The task
One number is the whole answer: the tally of lines in the records below that contain "total".

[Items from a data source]

————

First-principles data

W3MoRu2 in Amm2 by PBEsol (remark: doubtful: the cell and its end members may not have kept one structure) -> formation energy referenced to the Amm2 phases of WMo and WRu 122.4 meV per atom
trigonal K3NaTe2O8 in P-3m1, #164 by PBEsol -> electron band mass 0.54 m₀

rock-salt scandium monophosphide (Fm-3m)
functional: r²SCAN+rVV10
formation energy from the elements: -1.7 eV atom⁻¹
expt.: formation enthalpy = -343 kJ/mol, or -1.78 eV/atom (298 K, Knudsen effusion at 1767-2209 K)

Si: silicon with 2 Al and 1 As added, and 1 Si removed, in charge state +2, structure ebe12a
functional: r²SCAN
total energy change from the initial state: -0.56 eV

Si, doped with 10^20.3 cm⁻³ Ga, grown at 900 °C with 10^−2 bar of hydrogen, annealed at 675 °C
functional: HSE (25% exact exchange in Si, 33% in Ge) defect energies in mass action
log₁₀ of the hole density in cm⁻³: 20.30
chemical-potential supersaturation: 0.397 eV

LaRhGe3 (I4mm)
functional: r²SCAN
crystallographic density Dx: 7.68 g/cm^3
energy relative to competing phases: -55 meV/atom
E_coh: 5.00 eV atom⁻¹
total density of states (TDOS) at EF: 0.32 per eV per atom

lithium hexafluorohafnate (Li2HfF6) (P-31m)
functional: r²SCAN
theoretical minimum direct band gap: 8.41 eV

HfSnS4 (P-3m1)
functional: r²SCAN+rVV10
crystallographic density Dx: 5.18 g/cm^3
energy relative to competing phases: 0 meV/atom
E_coh: 4.91 eV atom⁻¹

HfPdPb (001) surface (P4/nmm)
functional: r²SCAN+rVV10
surface energy σ: 0.9 J/m²

BMe(OCH2CF3)(NMe2) at 250 °C
functional: B3LYP-D3(BJ) saddle energies with OrbMol vibrations in transition-state theory and a hole-coating simulation
log10 of the exposure required for full coverage of the hole, in Pa·s: 7.11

Calculated properties

We ran RPBE on P migration along the Σ5 (210)[001] symmetric tilt grain boundary in fcc Cu (remark: the same calculation in r2SCAN missed its lab check) and found that its relative stability of substitutional P (energy above the lowest-energy P state there) is 0.00 eV, its energy difference between the substitutional P–vacancy pair on Cu sites and the most stable state of P there is 0.28 eV and its relative stability of the P interstitial/interstitialcy (energy above the lowest-energy P state there) is 0.11 eV.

Calculated properties

We ran LDA on monoclinic Cu2InAlO4 in C2/m, No. 12 (uniaxially strained by +0.8% along [010]) (remark: doubtful) and found that its hole effective mass (harmonic mean over directions) is 2.734 mₑ.

We ran MACE-MPA-0 (machine-learned potential) on orthorhombic Na9Ga4 in Cmcm, No. 63 (ε_biax = +3% in the (001) plane, all other strains zero) and found that its ΔE vs. the undeformed cell is 5.610 meV atom⁻¹ and its mean biaxial stress (tension positive) is 1.024 GPa.

We ran RPBE on Lu2AuAlSe5 in P3m1 (at 0.5 GPa) and found that its mean density of states in a window of roughly ±0.2 eV centred on E_F is 0.152 states/eV per atom.

We ran PET-OMat-S (machine-learned potential) on InAlO3 in P63/mmc and found that its volume is 11 Å³ per atom.

We ran GGA-PBEsol on orthorhombic Ba2Sn3 in Immm, No. 71 (ε_biax = -0.8% in the (010) plane) and found that its maximum first-shell Ba–neighbour separation r_max is 4.261 Å and its lattice strain Δd/d_0 of the (010) planes is 0.687 %.

When trigonal MgHgZn2O4 in P3m1, No. 156 (under +6.75% shear between [0001] and [1-100]) is calculated with LDA, the ΔE vs. the undeformed cell is 1.808 meV atom⁻¹ and the σ_shear is 1.409 GPa.

When Li2Cu4BiAsO8 in P4mm is calculated with SevenNet-0 (machine-learned potential), the elastic stiffness c44 is 21.49 GPa and the Poisson's ratio (Voigt–Reuss–Hill average) is 0.364.

We ran GGA-PBE on Ba2Ta2O7 in Fd-3m (on the lattice of Sr2Ta2O7) and found that its hole effective mass (harmonic mean over directions) is 1.044 mₑ.

When NiCu7 in Fm-3m (+1% biaxial strain in the (001) plane) is calculated with GFN1-xTB (tight binding), the volume is 14 Å³ per atom.

We ran GGA-PBEsol on tetragonal In2TaNb3Ge4Sb2 in I4mm, No. 107 and found that its mean density of states in a window of roughly ±0.4 eV centred on E_F is 0.532 states/eV per atom.

When YSc2N3 in Cmcm (-2.25% uniaxial strain along [010], other dimensions held) is calculated with PET-OMat-S (machine-learned potential) (remark: without LO-TO splitting), the maximum zone-center phonon frequency (no LO-TO splitting) is 617 cm^-1.

We ran GGA-PBEsol on CoSbS in P213 (-1.6% biaxial strain in the (001) plane) and found that its lowest Γ-point phonon frequency excluding acoustic modes (imaginary reported as negative) is 115.4 cm^-1.

When Pb3Hg3Se2Te4 in P3m1 is calculated with PET-MAD-S 1.6 (machine-learned potential), the volume is 39 Å³ per atom.

When SiGe in P3m1 is calculated with GFN1-xTB (tight binding), the elastic stiffness c33 is 153.1 GPa, the elastic stiffness c44 is 29.43 GPa, the Poisson's ratio (Voigt–Reuss–Hill average) is 0.289, the Vickers hardness (empirical model) is 5.707 GPa, the isotropic aggregate V_P is 5.935 km s⁻¹ and the shear sound speed (polycrystalline) is 3.231 km s⁻¹.

When tetragonal Cd4Sn3Pb in I-42m, No. 121 is calculated with MACE-MPA-0 (machine-learned potential) (remark: without LO-TO splitting), the maximum zone-center phonon frequency (no LO-TO splitting) is 125 cm^-1.

When ZrSi2O6 in C222 (-1.5% biaxial strain in the (100) plane) is calculated with GGA-PBEsol, the m_e* is 0.58 mₑ.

Computed values

Formula & Space group & Theory & Result \\
\hline
α-Ag$_{3}$VO$_{4}$ & - & DFT-r2SCAN & mass density 6.29 g/cm3; energy relative to the most stable decomposition products -47 meV per atom \\
tetragonal ScCo$_{4}$Be$_{8}$ & I4/mmm & DFT-r2SCAN & mass density 4.71 g/cm3; energy relative to the most stable decomposition products 19 meV per atom; cohesive energy per atom 4.32 eV atom⁻¹; DOS at the Fermi level 0.38 per eV per atom \\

DFT results

Sb₂B₂P₃As (space group P3m1) by rSCAN -> mean atomic volume 18.5 Å³ per atom
BaYCo2O5 (space group P4/mmm), spins alternating (001) planes by r²SCAN -> mean atomic volume 12.4 Å³ per atom; vs measured: BaYCo2O5 (P4/mmm): volume = 12.61 Å³/atom (diffraction)
Ti₂P₂O₉ (space group P2₁/c), uniaxial strain ∥ [010]: -0.8% by PBEsol -> mean atomic volume 15.3 Å³ per atom; vs measured: unstrained Ti2P2O9 (P-1): volume = 14.88 Å³/atom (diffraction)
CrNi₆Sn (space group P4/mmm), uniaxial strain ∥ [001]: +2% by PET-OMat-S (machine-learned potential) -> mean atomic volume 12.1 Å³ per atom
Ta₃O₈ (space group Pmma), uniaxial strain ∥ [010]: +0.75% by r²SCAN -> mean atomic volume 13.5 Å³ per atom; vs measured: unstrained Ta3O8 (Pmma): volume = 13.02 Å³/atom (diffraction)
Cu₂ZnSiSSe₃ (space group Cm), Cm-ordered, unlike-pair fraction 67% by r²SCAN -> mean atomic volume 20.3 Å³ per atom
1T-silicon ditelluride (space group P-3m1), uniaxial strain ∥ [1-100]: +1.2% by HSE06+D3(BJ) -> mean atomic volume 25.4 Å³ per atom
spinel nickel germanate by WC -> mean atomic volume 9.9 Å³ per atom
Pt5Ag4 (space group I4/m) by PBEsol -> mean atomic volume 15.7 Å³ per atom
CsLaCdTe₃ (space group Cmcm), uniaxial strain ∥ [100]: +0.75% by HSE06 -> mean atomic volume 41.4 Å³ per atom; vs measured: unstrained CsLaCdTe3 (Cmcm): volume = 39.28 Å³/atom (293 K, diffraction)
Ag₄InSn₂Sb (space group I4/mmm) by r²SCAN -> mean atomic volume 23.6 Å³ per atom
Ta₂W₅ (space group R-3m) by OFR2 -> mean atomic volume 16.2 Å³ per atom
KRbCd₂Ru₂Cl₁₂ (space group C2) by PBEsol -> mean atomic volume 28.4 Å³ per atom
Tl₂CuCl₂Br₂ (space group I4/mmm), (110) plane strained biaxially by +2% by MACE-MPA-0 (machine-learned potential) -> mean atomic volume 30.3 Å³ per atom
AuAgO2 (space group R-3m) by PBEsol -> mean atomic volume 15.0 Å³ per atom
ZrFe₂Sb (space group P6₃/mmc) by r²SCAN+rVV10 (remark: not the ground state) -> mean atomic volume 16.7 Å³ per atom
TiMn₅Ge₂ (space group P-4m2), 12 GPa by PET-OMat-S (machine-learned potential) -> mean atomic volume 11.5 Å³ per atom
HfTaS₂Se₂ (space group C2/m), (100) plane strained biaxially by -1.5% by r²SCAN+D3(BJ) -> mean atomic volume 21.7 Å³ per atom
Zn₄O₃S (space group I-42m), uniaxial strain ∥ [110]: -0.8% by HSE06 -> mean atomic volume 13.7 Å³ per atom
Au₇Al (space group Fm-3m) by PBEsol -> mean atomic volume 16.8 Å³ per atom
NiGaSi₂O₆ (space group R3), R3-ordered, unlike-pair fraction 46% by MACE-MPA-0 (machine-learned potential) -> mean atomic volume 10.1 Å³ per atom
CrFe₂AuN (space group P4/mmm) by PET-OMat-S (machine-learned potential) -> mean atomic volume 11.7 Å³ per atom
Ta3W13 (space group Amm2), at 2.5 GPa by r²SCAN -> mean atomic volume 16.2 Å³ per atom
Li₂ZnGeTe₄ (space group I-42m) by HSE06 -> mean atomic volume 29.5 Å³ per atom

————

Response
2